Dr. X, The Bureau reported, had documented affiliations with Zhejiang University — flagged by Australian intelligence analysts for links to China’s Ministry of State Security — and was reportedly working in Canada under Beijing’s “Talents” plan, a recruitment initiative U.S. intelligence has described as a platform for espionage and dual-use technology transfer. The Bureau has since learned that the scientist is a woman involved in United Front community groups connected to the Vancouver consulate, and has appeared in the campaign materials of a Canadian political candidate, according to photographic evidence.

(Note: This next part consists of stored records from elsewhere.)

First-principles data

We ran LC-ωPBE on a Si dangling bond (backed by two Si and one O) near the interface of HfO2/nitrided SiO2 on Si(001) (0.4 Å into the Si from interface 4, the lower (001) face of Si against SiO2, total charge 0, reaction: Si• + H2 → Si-H + H) (remark: one path at one site in one model; the released atom ends up bonded, not free; more than one step, with one saddle converged; the same calculation in HSE06 missed its lab check) and found that its E$_{TS}$ − E$_{IS}$ is 0.92 eV.

When a Si dangling bond (backed by three O) near the interface of SiO2 on Si0.75Ge0.25(001) strained to Si (3.6 Å into the amorphous SiO2 from interface 2, total charge 0, reaction: Si• + HCl → Si-Cl + H) is calculated with LC-ωPBE (remark: one path at one site in one model; the released atom ends up bonded, not free; an end point may not be fully relaxed; not checked against measurements), the E$_{TS}$ − E$_{IS}$ is 0.41 eV, the backward barrier is 1.80 eV and the reaction energy ΔE$_{r}$ (E$_{FS}$ − E$_{IS}$) is -1.39 eV.

We ran DFT-r2SCAN on O vacancy in the vicinity of the a-Al$_{2}$O$_{3}$/a-HfO$_{2}$ interface (5.5 Å into the amorphous HfO2 from interface 1, total charge +1, reaction: H in the O vacancy → the vacancy + H on a nearby anion) (remark: one path at one site in one model; not checked against measurements) and found that its E$_{TS}$ − E$_{IS}$ is 3.07 eV, its backward barrier is 0.93 eV and its reaction energy ΔE$_{r}$ (E$_{FS}$ − E$_{IS}$) is 2.13 eV.

When a regular O atom near the interface of amorphous Al2O3 on β-Ga2O3(-201) (3.4 Å into the amorphous Al2O3 from interface 2, total charge +1, reaction: O-H → H on another O, sought towards the channel's middle) is calculated with DFT-HSE06 (remark: one path at one site in one model; not checked against measurements), the E$_{TS}$ − E$_{IS}$ is 0.57 eV.

We ran DFT-HSE06 on intact In–O bond near the amorphous Al$_{2}$O$_{3}$/amorphous InGaZnO$_{4}$ interface (2.0 Å into the amorphous InGaZnO4 from interface 1, total charge 0, reaction: In-O + H2O → In-OH + H-O) (remark: one path at one site in one model; the bonds that change differ from those named; not checked against measurements) and found that its E$_{TS}$ − E$_{IS}$ is 0.29 eV, its backward barrier is 0.46 eV and its reaction energy ΔE$_{r}$ (E$_{FS}$ − E$_{IS}$) is -0.16 eV.

We ran DFT-r2SCAN on an O vacancy near the interface of amorphous SiO2 on amorphous InGaZnO4 (model 2) (1.8 Å into the amorphous SiO2 from interface 2, total charge +1, reaction: H in the O vacancy → the vacancy + H on a nearby anion) (remark: one path at one site in one model; not checked against measurements) and found that its E$_{TS}$ − E$_{IS}$ is 2.27 eV, its backward barrier is 0.35 eV and its reaction energy ΔE$_{r}$ (E$_{FS}$ − E$_{IS}$) is 1.92 eV.

We ran LC-ωPBE on a near-interface As dangling bond back-bonded to three Ga atoms in HfO$_{2}$/GaAs(110) (1.2 Å into the GaAs from interface 2, the lower (110) face of GaAs against HfO2, total charge 0, reaction: As• + H2 → As-H + H) (remark: one path at one site in one model; the dangling bond's spin starts on another atom; the released atom ends up bonded, not free; not checked against measurements) and found that its E$_{TS}$ − E$_{IS}$ is 1.10 eV, its backward barrier is 1.35 eV and its reaction energy ΔE$_{r}$ (E$_{FS}$ − E$_{IS}$) is -0.25 eV.

When regular O site near the interface between amorphous In$_{3}$GaZn$_{2}$O$_{8}$ and amorphous HfO$_{2}$ on top of it (2.1 Å into the amorphous HfO2 from interface 2, total charge +1, reaction: O-H → H on another O, sought towards the channel's middle) is calculated with DFT-r2SCAN (remark: one path at one site in one model; the start is hardly a minimum; not checked against measurements), the E$_{TS}$ − E$_{IS}$ is 0.01 eV and the reaction energy ΔE$_{r}$ (E$_{FS}$ − E$_{IS}$) is -0.46 eV.

We ran HISS on an N vacancy near the Si$_{3}$N$_{4}$/polar-GaN interfaces (3.4 Å into the amorphous Si3N4 from interface 1, the Ga face, (0001), of GaN against Si3N4, total charge +1, reaction: the N vacancy + H2 → 2 H on its cations) (remark: one path at one site in one model; not checked against measurements) and found that its E$_{TS}$ − E$_{IS}$ is 0.75 eV, its backward barrier is 1.84 eV and its reaction energy ΔE$_{r}$ (E$_{FS}$ − E$_{IS}$) is -1.09 eV.

We ran HISS on an O dangling bond (backed by one Si) near the interface of SiO2 on Si(001) (3.8 Å into the amorphous SiO2 from interface 1, total charge 0, reaction: O-H → bare O + H on a nearby anion) (remark: one path at one site in one model; a route with other bond changes is lower; not checked against measurements) and found that its E$_{TS}$ − E$_{IS}$ is 2.75 eV and its backward barrier is 0.27 eV.

We ran DFT-r2SCAN on O vacancy in the vicinity of the a-InGa$_{3}$Zn$_{2}$O$_{8}$/a-HfO$_{2}$ interface (2.6 Å into the amorphous InGa3Zn2O8 from interface 2, total charge +1, reaction: H in the O vacancy → the vacancy + H on a nearby anion) (remark: one path at one site in one model; not checked against measurements) and found that its E$_{TS}$ − E$_{IS}$ is 1.48 eV.

When an N dangling bond (backed by two Si) near the interface of Si3N4 on the polar faces of Al0.25Ga0.75N (3.3 Å into the amorphous Si3N4 from interface 2, the N face, (000-1), of Al0.25Ga0.75N against Si3N4, total charge 0, reaction: N• + H2 → N-H + H) is calculated with HISS (remark: one path at one site in one model; the released atom ends up bonded, not free; an end point may not be fully relaxed; more than one step, with one saddle converged; the reactants have a lower arrangement; not checked against measurements), the E$_{TS}$ − E$_{IS}$ is 0.59 eV.

We ran DFT-r2SCAN on a C dangling bond (backed by three Si, a C adatom on the hollow site) near the interface of SiO2 on the polar faces of 4H-SiC (model 4) (0.5 Å into the amorphous SiO2 from interface 1, the Si face, (0001), of 4H-SiC against SiO2, total charge 0, reaction: C• + H2 → C-H + H) (remark: one path at one site in one model; the released atom ends up bonded, not free; the same calculation in HSE06 missed its lab check) and found that its E$_{TS}$ − E$_{IS}$ is 0.43 eV, its backward barrier is 2.66 eV and its reaction energy ΔE$_{r}$ (E$_{FS}$ − E$_{IS}$) is -2.23 eV.

When regular O site near the interface between amorphous InGaZn$_{4}$O$_{7}$ and amorphous HfO$_{2}$ on top of it (0.1 Å into the amorphous InGaZn4O7 from interface 2, total charge +1, reaction: O-H → H on another O, sought towards the channel's middle) is calculated with DFT-HSE06 (remark: one path at one site in one model; not checked against measurements), the E$_{TS}$ − E$_{IS}$ is 0.47 eV, the backward barrier is 0.53 eV and the reaction energy ΔE$_{r}$ (E$_{FS}$ − E$_{IS}$) is -0.06 eV.

When an S vacancy near the interface of amorphous SiO$_{2}$ on monolayer MoS$_{2}$ (1.5 Å into the monolayer MoS2 from interface 1, total charge 0, reaction: the S vacancy + H2 → 2 H on its cations) is calculated with r2SCAN+rVV10 (remark: one path at one site in one model; a lower spin state wasn't relaxed; not checked against measurements), the E$_{TS}$ − E$_{IS}$ is 0.77 eV and the backward barrier is 0.94 eV.

When a near-interface N dangling bond back-bonded to three Ga atoms in Al$_{2}$O$_{3}$/GaN(0001) (1.1 Å into the GaN from interface 2, the N face, (000-1), of GaN against Al2O3, total charge 0, reaction: N-H + H′2 → N-H′ + HH′) is calculated with DFT-r2SCAN (remark: one path at one site in one model; not checked against measurements), the E$_{TS}$ − E$_{IS}$ is 1.86 eV, the backward barrier is 1.86 eV and the reaction energy ΔE$_{r}$ (E$_{FS}$ − E$_{IS}$) is 0.00 eV.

Meanwhile, the original fentanyl case against Kim World Huang was also stayed — and the RCMP quietly turned its attention to different chemicals and other properties.


The Fires

Starting in 2018, Richmond homes had been burning down with a peculiar regularity. When firefighters got inside, they found drug lab equipment. The fires appeared to be, in retrospect, the hazard signature of the hypophosphorous reduction method — a particularly dangerous way to synthesize methamphetamine from ephedrine that significantly increases fire risk. Richmond RCMP concluded the labs were connected to a single organized group based in the city. By June 2020 — the same month the Kim “World” Huang fentanyl trafficking case was stayed — investigators had already opened a parallel investigation.